My first thing to do is to put myself on time out.

I generally have the capacity to deal with most difficult situations, I had a tough start to my journey and I learned from a young age the value of being able to adapt to any situation. I remember being hard on myself when I was young. Messing up anything even a small conversation brought me hours of self berating and lectures. I couldn’t understand it and I didn’t know how to process my emotions. I believe because I hadn’t learned how to do so in a hands on way but from watching other people it didn’t come to me naturally. At some point I realized I couldn’t have everything fall apart without trying to limit how things impact me. In emotionally overwhelming situations I give myself a time out. Time out consist of me walking away and intentionally not dealing with it at the moment. I once had my boss raise his voice at me for a misunderstanding. I believe he was frustrated with all he was dealing with, but I was put off by the conversation and tone. I remember sitting there my heart beating fast and welling up with emotions. I listened and said nothing. In that moment had I responded I may have lost my job. About ten minutes later, when my heart slowed down, I assessed what happened and observed that my boss was having a frustrating day. I was able to have a conversation that was productive and helpful to both my boss and myself.
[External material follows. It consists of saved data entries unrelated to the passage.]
# Learned estimates of DFT results

At the ML-r2SCAN+rVV10 level, P4/nmm SnO(001) on Fm-3m RbF(100) (remark: this method failed a lab check) shows a work of separation of 0.18 J/m².
According to ML-r2SCAN+rVV10, P63/mmc Ti3Al(0001) on R-3m Bi3Se4(0001) (remark: this method failed a lab check) has a work of separation of 2.85 J/m².
According to ML-r2SCAN+rVV10, P63/mmc SrAgP(10-12) on P63/mmc MoTe2(0001) (remark: this method failed a lab check) has a work of separation of 0.57 J/m².
According to ML-r2SCAN+rVV10, Fd-3m Ti2C(100) on P-6m2 WN(10-10) (remark: this method failed a lab check) has a work of separation of 3.71 J/m².
According to ML-r2SCAN+rVV10, Ru7B3 (10-10) covered by CdF2 (110) (remark: this method failed a lab check) has a work of separation of 1.67 J/m².
According to ML-r2SCAN+rVV10, Fm-3m ScS(100) on P-43m Cu3VSe4(100) (remark: this method failed a lab check) has a work of separation of 0.98 J/m².
According to ML-r2SCAN+rVV10, NiF2 (110) covered by Bi2TeO6 (010) (remark: this method failed a lab check) has a work of separation of 1.39 J/m².
According to ML-r2SCAN+rVV10, Imm2 SrSi6N8(100) on F-43m BAs(100) (remark: this method failed a lab check) has a work of separation of 2.47 J/m².
At the ML-r2SCAN+rVV10 level, hexagonal GaN (0001)A covered by Ta2Se3 (10-1) (remark: this method failed a lab check) shows a work of separation of 1.30 J/m².
At the ML-r2SCAN+rVV10 level, Al2TiO5 (010) covered by BaF2 (111) (remark: this method failed a lab check) shows a work of separation of 0.85 J/m².
At the ML-r2SCAN+rVV10 level, Ibam Ba2ZnAs2(010) on P42/mnm SnO2(100) (remark: this method failed a lab check) shows a work of separation of 1.00 J/m².
According to ML-r2SCAN+rVV10, perovskite CaSnO3 (010) covered by trigonal Si3N4 (10-10) (remark: this method failed a lab check) has a work of separation of 2.96 J/m².
According to ML-r2SCAN+rVV10, Nb2GaC (0001) covered by CoPt (001) (remark: this method failed a lab check) has a work of separation of 5.68 J/m².
At the ML-r2SCAN+rVV10 level, MgB4 (001) covered by LuRh2 (110) (remark: this method failed a lab check) shows a work of separation of 3.70 J/m².
At the ML-r2SCAN+rVV10 level, SnO (001) covered by TbHg (100) (remark: this method failed a lab check) shows a work of separation of 1.34 J/m².
According to ML-r2SCAN+rVV10, PtF4 (010) covered by Sr2Nb2O7 (010) (remark: this method failed a lab check) has a work of separation of 0.70 J/m².
At the ML-r2SCAN+rVV10 level, tetragonal BaTiO3 (110) covered by ZnSb2O6 (100) (remark: this method failed a lab check) shows a work of separation of 1.90 J/m².
At the ML-r2SCAN+rVV10 level, Rb2P3 (111) covered by Ni3P (110) (remark: this method failed a lab check) shows a work of separation of 0.96 J/m².
According to ML-r2SCAN+rVV10, P63/mmc Ru(0001) on F-43m TiNiSn(110) (remark: this method failed a lab check) has a work of separation of 4.46 J/m².
According to ML-r2SCAN+rVV10, Im-3m Nb(110) on P4/nmm SrHBr(001) (remark: this method failed a lab check) has a work of separation of 0.51 J/m².
According to ML-r2SCAN+rVV10, RuAl (110) covered by Cr2AlC (0001) (remark: this method failed a lab check) has a work of separation of 5.48 J/m².
At the ML-r2SCAN+rVV10 level, La2Pd2O5 (110) covered by Nb3Te (111) (remark: this method failed a lab check) shows a work of separation of 3.51 J/m².
At the ML-r2SCAN+rVV10 level, TlSbTe2 (10-14) covered by CdO (100) (remark: this method failed a lab check) shows a work of separation of 0.64 J/m².
According to ML-r2SCAN+rVV10, hexagonal Co (0001) covered by AlSb (110) (remark: this method failed a lab check) has a work of separation of 2.17 J/m².
At the ML-r2SCAN+rVV10 level, hexagonal MoTe2 (0001) covered by Ta2GaC (0001) (remark: this method failed a lab check) shows a work of separation of 1.68 J/m².
At the ML-r2SCAN+rVV10 level, Cu3TaS4 (110) covered by tetragonal YSi2 (001), fit 2 (remark: this method failed a lab check) shows a work of separation of 0.94 J/m².
At the ML-r2SCAN+rVV10 level, LaOF (100) covered by hexagonal CdS (10-10), fit 2 (remark: this method failed a lab check) shows a work of separation of 0.81 J/m².
According to ML-r2SCAN+rVV10, Pm-3m K3OI(110) on I4/mmm Bi2O2Te(101) (remark: this method failed a lab check) has a work of separation of 0.80 J/m².
At the ML-r2SCAN+rVV10 level, MgSiAs2 (110) covered by TiAl (001) (remark: this method failed a lab check) shows a work of separation of 3.16 J/m².
At the ML-r2SCAN+rVV10 level, Na2Te (110) covered by LiF (100), fit 2 (remark: this method failed a lab check) shows a work of separation of 0.22 J/m².
At the ML-r2SCAN+rVV10 level, SrF2 (110) covered by cubic CuI (110) (remark: this method failed a lab check) shows a work of separation of 0.26 J/m².
According to ML-r2SCAN+rVV10, P42/mnm TiO2(110) on Pnma NiSi(111) (remark: this method failed a lab check) has a work of separation of 1.35 J/m².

# ML estimates for known or invented materials (not calculations)

We ran an ML model of a dielectric-dependent hybrid with spin–orbit coupling on Ba0.5Ca0.5TiO3/YAl0.5Sc0.5O3 on KSbO3(001) (remark: this method failed a lab check) and found that its CBO (second layer relative to the first layer) is 2.99 eV. We ran an ML model of a dielectric-dependent hybrid with spin–orbit coupling on KNbO3/KTa0.75Nb0.25O3 on GdScO3(001) (remark: this method failed a lab check) and found that its CBO (second layer relative to the first layer) is 0.41 eV. When the interface of PbTi0.25Hf0.75O3 with BiScO3, (001) orientation, at the in-plane lattice constant of KTaO3 is calculated with an ML model of a dielectric-dependent hybrid with spin–orbit coupling (remark: this method failed a lab check), the CBO (second layer relative to the first layer) is 0.44 eV. We ran an ML model of a dielectric-dependent hybrid with spin–orbit coupling on the interface of Sr0.5Pb0.5Sn0.5Ti0.5O3 with KTaO3, (001) orientation, at the in-plane lattice constant of SrTiO3 (remark: this method failed a lab check) and found that its CBO (second layer relative to the first layer) is -0.94 eV. When the interface of β-Ga1.75In0.25O3 with β-Al0.25In0.25Ga1.5O3, (010) orientation, at the in-plane lattice constant of β-Al0.5In0.5GaO3 is calculated with an ML model of a dielectric-dependent hybrid with spin–orbit coupling (remark: this method failed a lab check), the CBO (second layer relative to the first layer) is 0.20 eV. When the interface of BaTi0.25Zr0.75O3 with Pb0.5Sr0.5SnO3, (001) orientation, at the in-plane lattice constant of SrTi0.75Ge0.25O3 is calculated with an ML model of a dielectric-dependent hybrid with spin–orbit coupling (remark: this method failed a lab check), the CBO (second layer relative to the first layer) is -0.23 eV. When β-Al0.5In0.5GaO3/β-In0.25Ga1.75O3 on β-Ga2O3(001) is calculated with an ML model of a dielectric-dependent hybrid with spin–orbit coupling (remark: this method failed a lab check), the CBO (second layer relative to the first layer) is -0.12 eV. We ran an ML model of a dielectric-dependent hybrid with spin–orbit coupling on KTaO3/Ba0.5Pb0.5Zr0.75Ti0.25O3 on YLuO3(001) (remark: this method failed a lab check) and found that its CBO (second layer relative to the first layer) is 0.52 eV. When the interface of BaTiO3 with NaSbO3, (001) orientation, at the in-plane lattice constant of KTa0.25Nb0.75O3 is calculated with an ML model of a dielectric-dependent hybrid with spin–orbit coupling (remark: this method failed a lab check), the CBO (second layer relative to the first layer) is -1.18 eV. When the interface of BiSc0.75Al0.25O3 with Pb0.5Sr0.5HfO3, (001) orientation, at the in-plane lattice constant of BiScO3 is calculated with an ML model of a dielectric-dependent hybrid with spin–orbit coupling (remark: this method failed a lab check), the CBO (second layer relative to the first layer) is 0.80 eV. We ran an ML model of a dielectric-dependent hybrid with spin–orbit coupling on the interface of SrHfO3 with Ag0.5K0.5NbO3, (001) orientation, at the in-plane lattice constant of KTa0.5Sb0.5O3 (remark: this method failed a lab check) and found that its CBO (second layer relative to the first layer) is -2.91 eV. We ran an ML model of a dielectric-dependent hybrid with spin–orbit coupling on the interface of Ba0.5Ca0.5Hf0.25Ti0.75O3 with SrHf0.75Zr0.25O3, (001) orientation, at the in-plane lattice constant of KTa0.25Nb0.75O3 (remark: this method failed a lab check) and found that its CBO (second layer relative to the first layer) is 2.15 eV. We ran an ML model of a dielectric-dependent hybrid with spin–orbit coupling on the interface of PbGeO3 with LaLu0.25Al0.75O3, (001) orientation, at the in-plane lattice constant of CaTiO3 (remark: this method failed a lab check) and found that its CBO (second layer relative to the first layer) is 3.95 eV. We ran an ML model of a dielectric-dependent hybrid with spin–orbit coupling on the interface of AgNbO3 with KTaO3, (001) orientation, at the in-plane lattice constant of Ca0.5Pb0.5TiO3 (remark: this method failed a lab check) and found that its CBO (second layer relative to the first layer) is 0.65 eV. When SrTiO3/NaNbO3 on NaTa0.5Sb0.5O3(001) is calculated with an ML model of a dielectric-dependent hybrid with spin–orbit coupling (remark: this method failed a lab check), the CBO (second layer relative to the first layer) is -0.38 eV. We ran an ML model of a dielectric-dependent hybrid with spin–orbit coupling on the interface of β-In0.5Al1.5O3 with β-Al0.25In0.25Ga1.5O3, (−201) orientation, at the in-plane lattice constant of β-Ga2O3 (remark: this method failed a lab check) and found that its CBO (second layer relative to the first layer) is -0.89 eV.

Task: estimate the ML-r2SCAN result for Ba in Cu at 700 K.
Answer: ΔG_seg (bulk → GB) -2.29 eV

Task: estimate the ML-r2SCAN result for Pt with Be in solid solution (750 K).
Answer: ΔG_seg (bulk → GB) -0.37 eV

Task: estimate the ML-r²SCAN+rVV10 result for P-3m1 PtSe2(0001) on P-3m1 SrMg2As2(0001) (remark: this method failed a lab check).
Answer: work of separation 0.56 J m⁻²

Task: estimate the ML-r²SCAN+rVV10 result for PdF (P-6m2).
Answer: predicted electronic band gap 0.00 eV

Q: What does ML-r2SCAN give for rubidium metasilicate (Pnma)?
A: The hole mass is 8.2 m₀.

Task: estimate the ML-r²SCAN+rVV10 result for a-Si0.75B0.25O0.43N0.96 (remark: a learned potential made the glass).
Answer: formation energy -1.50 eV per atom

Q: What does ML-HSE06+SOC give for the junction between MgSe0.875S0.125 and Hg0.25Zn0.75S0.5Te0.5, strained to MgS0.125Se0.875 (001) (remark: this method failed a lab check)?
A: The Ev(first layer) - Ev(second layer) is -1.47 eV.

Q: What does ML-r2SCAN give for largely disordered RuY on amorphous ZrO2 with 7 O/nm² between them (remark: a learned potential made the glass)?
A: The unrelaxed W_sep is 4.00 J m⁻².

Q: What does ML-r2SCAN give for a (010)-oriented YIrGa4 surface (Cmcm)?
A: The surface formation energy is 1.18 J m⁻².

Task: estimate the ML-r²SCAN with HSE06 band edges result for a tin vacancy defect (Vac_Sn) in Bi2SnO5 (Cmc2_1) (remark: further charges may be stable).
Answer: acceptor ionization energy (0/-) 1.28 eV

Q: What does ML-r2SCAN give for NbCoCuIn (F-43m)?
A: The shear modulus is 58 GPa.

Task: estimate the ML-r²SCAN+rVV10 result for a-SnO2–ZnO–WO3 (49 mol% SnO2, 36 mol% ZnO, 15 mol% WO3) (remark: a learned potential made the glass).
Answer: formation energy -1.80 eV per atom

Q: What does ML-r2SCAN give for a dilute Mo dopant in titanium (P6/mmm)?
A: The E_sol relative to the pure solute element is 0.53 eV.

Task: estimate the ML-r2SCAN result for Zr2Ni2Sn (P4/mbm).
Answer: average linear thermal expansion coefficient at 300 K 10.2 ×10⁻⁶ K⁻¹

Task: estimate the ML-r²SCAN, quasi-harmonic to first order result for CoNiSi (Pnma).
Answer: mean linear thermal expansion coefficient at 300 K from r2SCAN 10.5 ×10⁻⁶ K⁻¹

Task: estimate the ML-HSE06 result for strontium metaborate (R3c).
Answer: static dielectric constant ε0 6.8

Q: What does ML-r²SCAN+rVV10 with HSE06 band edges give for BaO-ended BaSnO3(001) (cubic perovskite type) covered by CuAu(101)?
A: The n-type SBH is 0.24 eV.

Q: What does ML-r²SCAN+rVV10, without spin-orbit coupling, over all directions give for SnAs2Se3S3 (R3)?
A: The electron band mass is 0.34 m₀.

Task: estimate the ML-r2SCAN result for Fe deposited on AlGaSb2(001).
Answer: specific interfacial energy 3.27 J m⁻²

Q: What does ML-HSE06 give for Hf2InSb3 (P-4m2)?
A: The predicted electronic band gap is 0.00 eV.

Q: What does ML-r2SCAN give for the (010) surface of PtP2Se6 (Fdd2)?
A: The ionization energy is 5.76 eV.

Q: What does ML-r2SCAN give for a dilute Ag solute in Zr (P6/mmm)?
A: The E_sol relative to the pure solute element is 0.29 eV.

Q: What does ML-r²SCAN+rVV10 give for InSSe (P2_1/c) (remark: without LO-TO splitting)?
A: The highest Γ-point phonon frequency is 361 cm⁻¹.

Task: estimate the ML-r2SCAN result for BaNb(AsO4)2 (C2/m).
Answer: compression modulus 54 GPa

Task: estimate the ML-r2SCAN result for Ta6Nb5Hf3B8C8 (Cm).
Answer: compression modulus 288 GPa

Task: estimate the ML-r2SCAN result for CuC2NH2Br (P-1).
Answer: static dielectric constant ε0 5.45

Task: estimate the ML-r²SCAN+rVV10 result for Cu2O(111) (cuprite type) covered by Sr(111) (remark: this method failed a lab check).
Answer: work of separation 2.28 J m⁻²

Q: What does ML-r²SCAN+U give for Mg4ZnTeO8 (P3m1) (300 K)?
A: The kL (no isotope scattering) is 10.5 W m-1 K-1.

Q: What does ML-r²SCAN+rVV10 with HSE06 band edges give for BeSiN2(010) on top of SrO2(001)?
A: The Ev(film) - Ev(substrate) is 0.42 eV.

Task: estimate the ML-r²SCAN+U result for a (001)-oriented Y2Sn2CoGe2O10 surface (P2_1/c).
Answer: ionization energy 5.51 eV

Q: What does ML-r²SCAN+rVV10 give for Nb3Tc6Mo3S16O8 (Pmm2)?
A: The compression modulus is 73 GPa.

Q: What does ML-r2SCAN give for a (110)-oriented HfMg2TeO6 surface (P2_1/c)?
A: The surface formation energy is 0.82 J m⁻².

Time out can be a life saver for little ones but big ones too. My mother would always tell me as a child to think before I act at all times and I find myself sharing that with my little ones now. I feel like a time out is my way of actively following her advice.

I use external comforts.

When I say external comfort, I don’t mean things that you can acquire to give you a false sense of fulfillment and I certainly don’t mean substance abuse either. Think more candles, mood music, a book, along those lines. Things that you may like or you like to do that triggers a sense of happiness or comfort even if it’s temporary. For myself my ritual is to listen to music at a cozy spot by a window in my house and burn Lavender or vanilla candles. It isn’t a reliable source on its own but if you have a plan that includes other steps this is a good way to induce feelings of wellness, peace, or feeling OK while you work on implementing other long term aids. Think of it as a part of your support system. Cut yourself some slack and don’t try to handle it all on your own.

Once I’ve calmed down, its time to analyze.

Photo by Spencer Selover on

It’s good to go through the situation and look at the different perspectives. This way you can examine how you feel and think about the perspective of everyone involved. The key for me is keeping a journal and writing the situation down. I don’t know why but everything is clearer and more honest when I write them down on paper. I feel like it places an accountability factor on me as I process. Interestingly there’s always a natural progression of what to do next based on what I wrote down, because I’m objectively seeing on paper what actions I took that influence the situation. The emotions that come out also help me to process the situation and move on faster.

Lastly remember that this too will pass. For me my drive is my ambition so when I get down in a funk and the emotions are running high I try to focus on picturing and envisioning my future and how I plan to get there. A great distraction is to take some time to create a visual plan to look at, in moments when you need them. The visual helps you to connect on a more physical level to the future and can offer some relief to you now. Focus on the now and what you can change. Accept what you can’t and push through to the future because better days will come and the sun will shine brighter then. Most importantly allow your self to process and feel the emotions before moving on.